Thursday, July 23, 2015

The Dud Avocado by Elaine Dundy

This delightful confection about a young girl, Sally Jay Gorce, in Paris has the kind of timeless voice that one can imagine sounding piquant and fresh in just about any decade of the last century, right up until today. Sally Jay has a closetful of designer clothes that she bought on sale but always seems to find herself wearing the wrong thing…like a cocktail dress in the daytime or a rumpled, layered schoolgirl look while trying to intimidate a consular officer at the U.S. Embassy. I can sympathize. Wearing the right thing is a learned skill, but what I could tell her is that people always wearing the correct attire either never go anywhere or change their clothes a lot.

Sally Jay is on a learning tour of Europe but she doesn’t really like travel, which is why she’s settled in Paris. She didn’t like Paris, either, when she first got there, but after a few days was having a pretty good time, so she stayed. She met folks she knew from back home, one especially, a man who directed plays at the American Theatre in town. He was a bit of a mystery and hard-to-get because he always seemed to have a different girl in the wings. This was plenty enough for Sally Jay to pursue him--when she could find him.

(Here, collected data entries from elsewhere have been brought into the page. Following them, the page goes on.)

Simulation summary

Compound & System & Functional & Remark & Result \\
\hline
Si(100)-(2×1), with one F on each dimer atom & etch step F2(g) → F (on a further Si and a further Si) + F (on the site's neighbour Si), with the surface's Si-Si parted (the first reaction of F2 near the C-Si back bond of (*Si)2(*SiF)CF; C in place of the reacting Si atom), 1.18 nm² cell & r2SCAN+rVV10 & this method missed its lab check on barriers; another bond may react more easily & E(TS) − E(adsorbed reactants) 0.06 eV; ΔETS vs. isolated reactants -0.11 eV; Ea,rev 6.04 eV; overall Ea (max. rise from any state to a later state) 0.06 eV \\
a-SiO2 (4.1 OH/nm²) & reaction C2H5O* → C2H4 + OH* at a full inhibitor layer of ethanol (bound by EtOH + OH* → C2H5O* + H2O; 3.4 per nm²), 1.45 nm² cell & r2SCAN+rVV10 & this method missed its lab check on layers' densities and losses; one patch of a glass that a learned potential made; the slab has a lower form & activation energy Ea 2.53 eV; energy change of reaction, with the products still adsorbed 0.56 eV; reaction energy including product desorption 0.98 eV; ΔE_des (gaseous product) 0.42 eV \\
β-Si3N4(0001) with 6.0 NH2 and 6.0 NH per nm² & reaction N-H* + SiMe3(NMe2) → N-SiMe2(NMe2)* + CH4 (first ligand exchange), 1.50 nm² cell & RPBE//r2SCAN+rVV10 & r2SCAN+rVV10 missed its lab check on barriers & surface reaction barrier from the adsorbed reactant, E_act 3.17 eV; energy of the transition state above the separated reactants 3.37 eV; ΔE‡_rev (adsorbed products) 3.36 eV; ΔE‡_overall, largest rise from any state to a subsequent one, desorption step included 3.37 eV \\
a-Al2O3 (7.2 OH/nm²) & reaction C4H4N* + H2 → pyrrole + H* at a full inhibitor layer of pyrrole (bound by pyrrole + OH* → C4H4N* + H2O; 2.7 per nm²), 1.11 nm² cell & rev-vdW-DF2//r2SCAN+rVV10 & r2SCAN+rVV10 missed its lab check on layers' densities and losses; a higher saddle may lie on the way; one patch of a glass that a learned potential made; the slab has a lower form & ETS − EIS, with the adsorbed state as initial state (IS) 1.77 eV; saddle-point energy relative to the isolated reactants 1.67 eV \\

What is so pleasing about this voice is its bare-faced honesty. Sally Jay has dreams of luxury but most of her plans turn out rather differently. What at first seems like a sophisticated local boyfriend turns out to be a rather officious and salacious old bore. Her trip to “the south of France” in May suffers several weeks of unending rain. Her hair, dyed blonde for more pop, turns greenish in the sun. Her “big break” in the movies does turn out to be so—but only for another of her party.

She has fun anyway, and so do we. Listening to her complain is much more fun than imagining she got all she wanted out of excursions. She has a heart, we know, because it is so tender. When the film director she’d met down south invites her to dine when she gets back to Paris, they talk about avocados: how the hard center seed can just be put in water and it sends out shoots and roots wherever it is. Sally Jay never had much success with avocados…her center perhaps was not hard enough.

This book is about 250 pages but it reads like a novel one-third its length. Sally Jay has so much momentum, it takes nothing to follow her tale with real curiosity. When will she learn an important lesson and how will she react? The story is fascinating because Dundy could have ended it much earlier than she does, but she keeps us on to give us significance and meaning and true joy and romance. At one point tears sprang from my eyes quite suddenly: she must have groomed us closer emotionally than I was aware. We buy into the myth of Sally Jay, and don’t want to see her fail. And the last two words of the book are as cryptic and inappropriate and school-girlish as Sally Jay herself.

Best of all, the New York Review Books (@nyrb) 2007 edition has an Afterword by Elaine Dundy all these years later which explains to some extent the origins of the character of Sally Jay Gorce and the public's reaction to her over the years. Originally published in 1958, it has gone through countless reprints and still sells successfully today. It is a pleasure to hear how natural it was for Dundy to create the character. It was not a tortured creation scene, and it is not a tortured read. Treat yourself.